Fair Market Value – What does this really mean?
A public company is one whose shares are freely traded on the stock exchange. Because the shares are traded on the stock exchange, the price of shares can be easily ascertained online. This is not the case with private companies. They do issue shares and have shareholders, but these shares are not traded on public exchanges, thus, making it much harder to determine the value of these shares. However, determining the fair market value of these shares on a regular basis is important when it comes to dispute resolution, taxes, obtaining insurance and a variety of other circumstances.
Fair market value
Fair market value is essentially the price an asset would sell for on the open market. However, certain conditions need to be met for the price to be considered fair market value. First, the buyer and seller must be well informed about the asset. Next, they must be acting in their own best interest and this must be free of undue pressure. Finally, the transaction must not be too rushed so that the parties have time to make an informed decision.
Methods of valuation
There are multiple methods to valuate your shares, and each method has its own set of pros and cons.

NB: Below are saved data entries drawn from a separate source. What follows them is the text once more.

1. FeB-type HfSi in Pnma, (001) surface, 10.3 Å film: LDA density of states within about 0.2 eV of the Fermi level 0.620 states/eV per atom
2. PdSn4 in Ccce, (110) facet, 11.2 Å thick film: GGA-PBEsol density of states within about 0.2 eV of the Fermi level 0.411 states/eV per atom
3. NbSiC2 in R3m: optB88-vdW density of states within about 0.2 eV of the Fermi level 0.480 states/eV per atom, mean Fermi velocity 3.293 10⁵ m/s
4. rock salt ThSb, (001) facet, 9.4 Å thick film: r²SCAN+rVV10 density of states within about 0.2 eV of the Fermi level 0.569 states/eV per atom
5. CaF2-type CoSi2: GGA-PBEsol density of states within about 0.2 eV of the Fermi level 0.338 states/eV per atom, mean Fermi velocity 7.527 10⁵ m/s
6. VMoNi4 in C2/m, (110) facet, 7.4 Å thick film: r²SCAN density of states within about 0.2 eV of the Fermi level 0.999 states/eV per atom
7. ordered Hf0.5Ti0.5Si, (100) film, ~7 Å thick, indexed on the ordered crystal's axes, outermost Ti replaced by Ta: LDA density of states within about 0.2 eV of the Fermi level 0.629 states/eV per atom
8. In2Te3 in R-3m, sheet, 2 layers: PBE+D3(BJ) density of states within about 0.2 eV of the Fermi level 0.361 states/eV per atom
9. CuSn4, (110) film, ≈8 Å thick, Sn → Al substitution at the outermost Sn sites: r²SCAN (remark: doubtful) density of states within about 0.2 eV of the Fermi level 0.307 states/eV per atom
10. HfMoP in P-62m, (10-10) facet, 18.0 Å thick film: GGA-PBE density of states within about 0.2 eV of the Fermi level 0.497 states/eV per atom
11. TiMo3CN in Imm2, (100) surface, 8.5 Å film: LDA density of states within about 0.2 eV of the Fermi level 0.792 states/eV per atom
12. ZrCuSiP in P4/nmm, (100) facet, 5.3 Å thick film: GGA-PBEsol density of states within about 0.2 eV of the Fermi level 0.689 states/eV per atom
13. MoSi3C4 in P3m1: r²SCAN density of states within about 0.2 eV of the Fermi level 0.234 states/eV per atom
14. PtNiSi2 in Pmn2_1, (100) facet, 7.0 Å thick film: RPBE density of states within about 0.2 eV of the Fermi level 0.441 states/eV per atom
15. Ti2CoCu in P2_1/m, (010) facet, 6.0 Å thick film: LDA density of states within about 0.2 eV of the Fermi level 0.861 states/eV per atom
16. NiFe, (101) film, about 8 Å thick, with Pt for the outermost Fe: GGA-PBE density of states within about 0.2 eV of the Fermi level 0.948 states/eV per atom, spin polarisation near the Fermi level -54.33 %, largest spin moment on one atom 2.846 μB
17. Ni3Bi4 in C2/m, (001) surface, 16.3 Å film: r²SCAN+rVV10 density of states within about 0.2 eV of the Fermi level 0.553 states/eV per atom
18. HfTiN2 in P4/mmm, (110) surface, 11.1 Å film: GGA-PBE density of states within about 0.2 eV of the Fermi level 0.410 states/eV per atom
19. NaCl-type AlAs, (110) facet, 13.0 Å thick film: SCAN (remark: doubtful) density of states within about 0.2 eV of the Fermi level 0.246 states/eV per atom
20. TaP4 in C2/c, (001) surface, 11.1 Å film: GGA-PBEsol density of states within about 0.2 eV of the Fermi level 0.392 states/eV per atom
21. CoAuAs2S2 in P2_1, (100) facet, 17.6 Å thick film: GGA-PBE density of states within about 0.2 eV of the Fermi level 0.522 states/eV per atom
22. Ni3Cu3Al2 in R-3m, (11-20) facet, 6.1 Å thick film: GGA-PBE density of states within about 0.2 eV of the Fermi level 0.596 states/eV per atom
23. L12 La3In in Pm-3m, (111) facet, 8.8 Å thick film: GGA-PBEsol density of states within about 0.2 eV of the Fermi level 1.321 states/eV per atom
24. rock salt SnSb, (001) facet, 15.2 Å thick film: PW91 density of states within about 0.2 eV of the Fermi level 0.514 states/eV per atom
{"formula": "dissociation of adsorbed BHOH into adsorbed BOH and H on Ru(0001)", "xc": "rev-vdW-DF2", "remark": "this method missed its lab check; a bond is so stretched that an adsorbate may be little more than its pieces", "activation barrier from the adsorbed reactant [eV]": 0.00}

Computed values

## SbGaP2 in P3m1
DFT-PBE results
volume per atom: 26.0 Å³/atom

## W3MoS2Se6 in Pm, +4.5% uniaxial strain along [010]
PBE+D3(BJ) results
volume per atom: 19.7 Å³/atom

Computed values

At the r2SCAN+rVV10 level, the neutral Ni self-interstitial (Ni_i) in SrNi6P2 (No. 123) (36-atom cell, from the pure elements) (remark: doubtful: it includes the strain energy of another functional's geometry) shows an E_f of 1.40 eV.
At the PBEsol level, a neutral H interstitial in Sr3Si5 (P31m) (24-atom cell, from the pure elements) shows an E_f of -0.03 eV.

The easiest method is for the parties to agree upon a price. Failing that, there are several alternatives:
1.Fixed Price Method
The fixed price method requires negotiating a price in advance. This method is simple, but an obvious disadvantage is that it often doesn’t reflect the fair market value of the shares at the time of exit because the value does not evolve.

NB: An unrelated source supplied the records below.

Calculated properties

Crystal; Symmetry; System; Method; Remark; Result
Mn3Ge; P6_3/mmc; gallium on the germanium site (GaGe), doped with 16.7% gallium; MS2; doubtful: the cells may be in different spin or electronic states, so their differences needn't come from the stated change; "near-Fermi-level density of states (DOS, window half-width ≈ 0.4 eV) 0.756 states/eV per atom; spin polarization near EF 6.16 %; total spin magnetic moment of the cell 28.45 μ_B; maximum site-projected spin moment 2.149 μ_B"
CuMn2S4; I41/amd; Ge substituting for Mn, 1 in 8; PBEsol; -; "near-Fermi-level density of states (DOS, window half-width ≈ 0.4 eV) 0.425 states/eV per atom; spin polarization near EF -64.86 %; total spin magnetic moment of the cell 16.98 μ_B; maximum site-projected spin moment 2.404 μ_B"
Mg3Sc12Zr; P4/mmm; Cd substituting for Sc (site 2 of 5), 1 in 24; PBEsol; -; near-Fermi-level density of states (DOS, window half-width ≈ 0.4 eV) 1.614 states/eV per atom
HfV2WN2; P4mm; phosphorus on the nitrogen site (P_N) (next to 4 Hf, 1 V and 1 W), doped with 12.5% phosphorus; rSCAN; -; near-Fermi-level density of states (DOS, window half-width ≈ 0.4 eV) 0.542 states/eV per atom
TiCoSi; P-62m; -; SOGGA11; doubtful: the average over energy may be far from the value at the Fermi level itself, and can even change the other way; near-Fermi-level density of states (DOS, window half-width ≈ 0.4 eV) 0.711 states/eV per atom
LaY3Po4; Pm-3m; bismuth on the polonium site (BiPo) (next to 2 La and 4 Y), substitution level 1/16; PBEsol; -; near-Fermi-level density of states (DOS, window half-width ≈ 0.4 eV) 0.702 states/eV per atom
Zr3Se2; I4/mmm; C substituting for Se, 10% C; PBEsol; -; near-Fermi-level density of states (DOS, window half-width ≈ 0.4 eV) 0.639 states/eV per atom
SrPt2Cd4; P4_2/mnm; iridium on the platinum site (IrPt), substitution level 1/8; HSE06; -; near-Fermi-level density of states (DOS, window half-width ≈ 0.4 eV) 0.320 states/eV per atom
VSbRh6; P4/mmm; -; r2SCAN; -; "near-Fermi-level density of states (DOS, window half-width ≈ 0.4 eV) 0.669 states/eV per atom; energy relative to the composition-weighted average of VRh3 and SbRh3 in their Pm-3m forms 5.024 meV atom⁻¹"
W4Mo3C7; P-6m2; hafnium on the tungsten site (HfW) (site 2 of 2), doped with 25% hafnium; r²SCAN+SOC; -; near-Fermi-level density of states (DOS, window half-width ≈ 0.4 eV) 0.298 states/eV per atom
Ca6RuO8; Fm-3m; Ir substituting for Ru, 1 in 4; vdW-DF-C09; -; "near-Fermi-level density of states (DOS, window half-width ≈ 0.4 eV) 0.275 states/eV per atom; spin polarization near EF -68.46 %; total spin magnetic moment of the cell 7 μ_B; maximum site-projected spin moment 1.548 μ_B"
Ta2Sn3S2Se8; P3m1; phosphorus on the sulfur site (PS) (next to 3 Ta), substitution level 1/6; r²SCAN+D3(BJ); -; near-Fermi-level density of states (DOS, window half-width ≈ 0.4 eV) 0.293 states/eV per atom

Be₂TeSe [P4̄m2] | PET-OMAD-S (machine-learned potential) | speed of sound (shear waves, polycrystal) 2.976 km/s | Debye temperature from elastic constants 365.3 K
Sc₂Ge [P6₃/mmc] | PET-OMAD-S (machine-learned potential) | ΔEf -0.68 eV per atom
NaMgAs [P4/nmm], -2% biaxial strain in the (001) plane | TASK | calculated energy band gap 2.90 eV
HfTaC₂ [P3̄m1] | PBEsol | D(E) averaged from about 0.2 eV below to about 0.2 eV above EF 0.290 states/eV per atom | avg. Fermi velocity vF 6.077 10⁵ m/s | shear modulus (VRH average) 166.8 GPa | VRH Young's modulus 414.0 GPa | elastic stiffness constant C11 499.8 GPa | elastic stiffness constant C12 129.6 GPa; vs lab value: HfTaC2 (alloy, Fm-3m): Young's modulus 559.3 GPa
TaW3 [Cmmm] | PBEsol | ΔEf -0.06 eV per atom
AuCu3-type YPt₃ | rev-vdW-DF2 | softest optical mode frequency at q = 0 (negative if unstable) 118.6 cm^-1
Ba₂CuO₂I [R3̄m] | PBEsol | calculated energy band gap 2.15 eV
MoW2 [P-3m1], on the lattice of TiW2 | LDA | D(E) averaged from about 0.2 eV below to about 0.2 eV above EF 0.510 states/eV per atom | avg. Fermi velocity vF 7.823 10⁵ m/s
YPtAs [F4̄3m] | PET-OMAD-S (machine-learned potential) | softest optical mode frequency at q = 0 (negative if unstable) 120.4 cm^-1
fluorite-type BaCl₂, at 6 GPa | LDA | calculated Eg^dir 5.324 eV
TiMoC [I-4m2] | PET-MAD-S 1.6 (machine-learned potential) | bulk modulus 193 GPa
α-cristobalite SiO₂, at 1.5 GPa | PET-OMAD-S (machine-learned potential) | shear modulus (VRH average) 36.13 GPa | VRH Young's modulus 65.18 GPa | elastic stiffness constant C11 55.53 GPa | elastic stiffness constant C12 10.85 GPa | elastic stiffness constant C13 -2.12 GPa | elastic stiffness constant C33 43.18 GPa; vs lab value: SiO2 (P41212) at ambient pressure: C12 3.8 GPa (single crystal, Brillouin scattering), C13 -4.4 GPa (single crystal, Brillouin scattering); SiO2 (P43212) at ambient pressure: C11 59.4 GPa (Brillouin scattering), C33 42.4 GPa (Brillouin scattering); SiO2 (low cristobalite, P41212) at ambient pressure: shear modulus 39.1 GPa; SiO2 (α-cristobalite, P41212): Young's modulus 65.17 GPa (298 K, isotropic aggregate average from single-crystal elastic constants)
GaAl2PSb2 [P3m1] | PET-OMAD-S (machine-learned potential) (remark: without LO-TO splitting) | highest optical phonon frequency at Γ 405 cm^-1
WSiAs [P4/nmm] | PBEsol | ΔEf -0.15 eV per atom
hcp Mg [P6₃/mmc] | r2SCAN | D(E) averaged from about 0.2 eV below to about 0.2 eV above EF 0.388 states/eV per atom | shear modulus (VRH average) 22.99 GPa | VRH Young's modulus 57.80 GPa | elastic stiffness constant C11 70.93 GPa | elastic stiffness constant C12 27.24 GPa | elastic stiffness constant C13 21.05 GPa; vs lab value: shear modulus 16.7 GPa (hcp, single crystal, minimum over crystal directions), Young's modulus 44.8 GPa (cast), C11 59.43 GPa (single crystal, 298 K, adiabatic, ultrasonic pulse), C12 24.9 GPa (single crystal), C13 21.7 GPa
antifluorite K₂Te, at 4.5 GPa | PBE+D4 | calculated energy band gap 2.65 eV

A formula can also be implemented in the shareholder’s agreement. Although many variables can be inputted into a formula, it is difficult to account for potential future earnings or losses. This formula could take into consideration the annual EBITDA (Earnings Before Interest Taxes Deprecation and Amortization) and a multiplier that would be specific to the industry.
3.Third Party Valuation
Possibly the best method is to appoint an accountant or an independent valuator. A valuator is able to consider current circumstances and also make an estimate of future earnings, ultimately arriving at the fair market value.
4.Process of valuation
Making the valuation process as clear as possible will be beneficial in the long run. That is why it is important to lay out the steps of the valuation process in the shareholder’s agreement. This can include naming a specific valuator or a process for choosing a valuator. You can also include specific qualifications that the valuator must have. Additionally, you can specify when and how often these valuations should take place.
Understanding what fair market value is and how it may have an impact on you and your business is important. A fair market value is needed in situations where a shareholder may exit the company through their own will, incapacity or death. It is recommended that you consult a lawyer to gain a better understanding of shareholder’s agreements and settle on what process of obtaining the FMV for your company would be most appropriate.